Topics: wage and hour, worker security screenings, warehouse labor, security checks

Summary

Background

An employer that staffs Amazon warehouses required hourly warehouse workers to submit to security screenings before leaving at the end of each day. Two employees from Nevada said the screenings and the wait to be screened took roughly 25 minutes daily and sued under the federal wage law seeking pay for that time. A district court dismissed the claim, but the Court of Appeals said the screenings were necessary to the workers’ jobs and should be paid, prompting review by the Supreme Court.

Reasoning

The central question was whether time spent waiting for and undergoing employer-required security checks counts as compensable work under the Fair Labor Standards Act and the Portal-to-Portal Act.
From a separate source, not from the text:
At the r²SCAN level, SrPtP$_2$ (space group P2/m, No. 10) shows a per-atom electron population of the occupied Pt(5d) states of 8.9, a barycentre of the filled part of the Pt 5d band referenced to the Fermi energy of -4.20 eV, a per-atom electron population of the occupied P(3p) states of 3.9 and a barycentre of the filled part of the P 3p band referenced to the Fermi energy of -4.10 eV. According to HSE06, AgSb$_2$As (space group P4mm, No. 99) has a calculated bandgap of 0.00 eV. According to r2SCAN shifted to the HSE06 gap, Rb$_4$YAc$_3$O$_8$ (space group R$\bar{3}$m, No. 166) has a lowest photon energy with direct absorption coefficient α$_{dir}$ ≥ 1 μm⁻¹ of 4.50 eV, a calculated absorption onset energy minus bandgap of 0.31 eV, a lowest photon energy with direct absorption coefficient α$_{dir}$ ≥ 10 μm⁻¹ of 5.20 eV, an α at 589 nm (direct transitions only) of 0.00 per μm and an ideal solar conversion efficiency of a 0.5 micron thick PV cell without phonon-assisted absorption of 0.0 %. According to r²SCAN, SrCa$_3$Pt (space group Cm, No. 8) has a Fermi-level DOS projected onto Sr 4d orbitals (per eV per Sr atom) of 0.57, a Fermi-level DOS projected onto Ca 3d orbitals (per eV per Ca atom) of 0.36 and a Fermi-level DOS projected onto Pt 5d orbitals (per eV per Pt atom) of 0.072. According to r²SCAN, SrZnAs$_2$ (space group I4/mmm, No. 139) has a width of the energy range where the principal components of Re ε differ in sign of 1.52 eV and an average interband contribution to Im(ε) in the 800–2500 nm range of 5.5. At the r2SCAN+rVV10 level, SrSnSe$_2$ (space group P2$_1$/c, No. 14) shows an EFG V$_{zz}$ (Sr) of 3.10 ×10²¹ V/m², an asymmetry parameter of the electric field gradient at Sr of 0.29, a magnitude of the Sr quadrupole coupling constant of 22.8 MHz, a Sr NQR frequency ν$_{NQR}$ (highest line) of 3.78 MHz, an EFG V$_{zz}$ (Sn) of -10.9 ×10²¹ V/m² and an asymmetry parameter of the electric field gradient at Sn of 0.23. According to r²SCAN, Y$_3$Co$_8$ (space group Im$\bar{3}$m, No. 229) has a magnetic moment per atom of 1.08 Bohr magnetons per atom. At the r2SCAN+rVV10 level, Ba$_3$GaI$_2$ (space group C2/m, No. 12) shows a magnetic moment per atom of 0.00 Bohr magnetons per atom. According to HSE06, Ag$_2$BeGeO$_4$ (space group I$\bar{4}$, No. 82) has a calculated bandgap of 2.20 eV. According to r2SCAN+rVV10, C$_{18}$H$_{16}$ (space group P2$_1$/c, No. 14) has a conduction-band effective mass of 5.60 m_0. According to r²SCAN, Y$_2$AlB$_2$ (space group Cmmm, No. 65) has an EFG V$_{zz}$ (Y) of 1.54 ×10²¹ V/m², an asymmetry parameter of the electric field gradient at Y of 0.96, an EFG V$_{zz}$ (Al) of 1.03 ×10²¹ V/m², an asymmetry parameter of the electric field gradient at Al of 0.86, a magnitude of the Al quadrupole coupling constant of 3.66 MHz and an Al NQR frequency ν$_{NQR}$ (highest line) of 0.990 MHz. According to r²SCAN, TbNiGe3 (space group Cmmm) has a density of states at the Fermi level of 0.25 per eV per atom. According to r²SCAN, Mg3Au2Zn2P4 (space group P-3m1) has an optical dielectric constant (real part, 633 nm) of 17 and an ε″(633 nm) of 7.7. According to r2SCAN with spin–orbit coupling, Sn$_2$Te$_5$ (space group C2/m, No. 12) has a spin-orbit-induced spin splitting in the valence band of 0.00 meV, a spin-splitting parameter α of the valence band of 0.00 eV Å, a conduction-electron spin splitting of 0.00 meV and a conduction-band spin-splitting constant α of 0.00 eV Å. According to r2SCAN+rVV10, Rb$_2$TlInSe$_4$ (space group I$\bar{4}$, No. 82) has an E$_{hull}$ of 53 meV per atom, an E$_{coh}$ of 3.10 eV/atom, a mass per unit volume of 4.99 g/cm³ and a ΔE$_f$ with SOC of -0.911 eV/atom. According to r²SCAN, BaAu11In (space group C2/m) has a magnitude of the In quadrupole coupling constant of 175 MHz and an In NQR frequency ν$_{NQR}$ (highest line) of 28.9 MHz.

The Court explained that only activities that are an intrinsic, indispensable part of the job are compensable. It contrasted examples like required protective clothing or knife sharpening (compensable) with activities that merely occur before or after the workday. Because retrieving and packing products were the employees’ principal duties and the screenings were not intrinsic to performing those duties, the Court held the screening time was not compensable. The Court also said an employer’s choice to require an activity, or the possibility of shortening wait time, does not make it compensable.

Real world impact

The decision means workers required to undergo similar postshift security checks will generally not get additional pay for the waiting and screening time under the federal wage law. The ruling reverses the appeals court in this case and leaves arguments about shortening wait time to bargaining or workplace arrangements rather than wage litigation.

Dissents or concurrances

Justice Sotomayor, joined by Justice Kagan, agreed with the judgment but wrote to clarify that “indispensable” means an activity cannot be skipped without harming the safety or effectiveness of the principal work performed.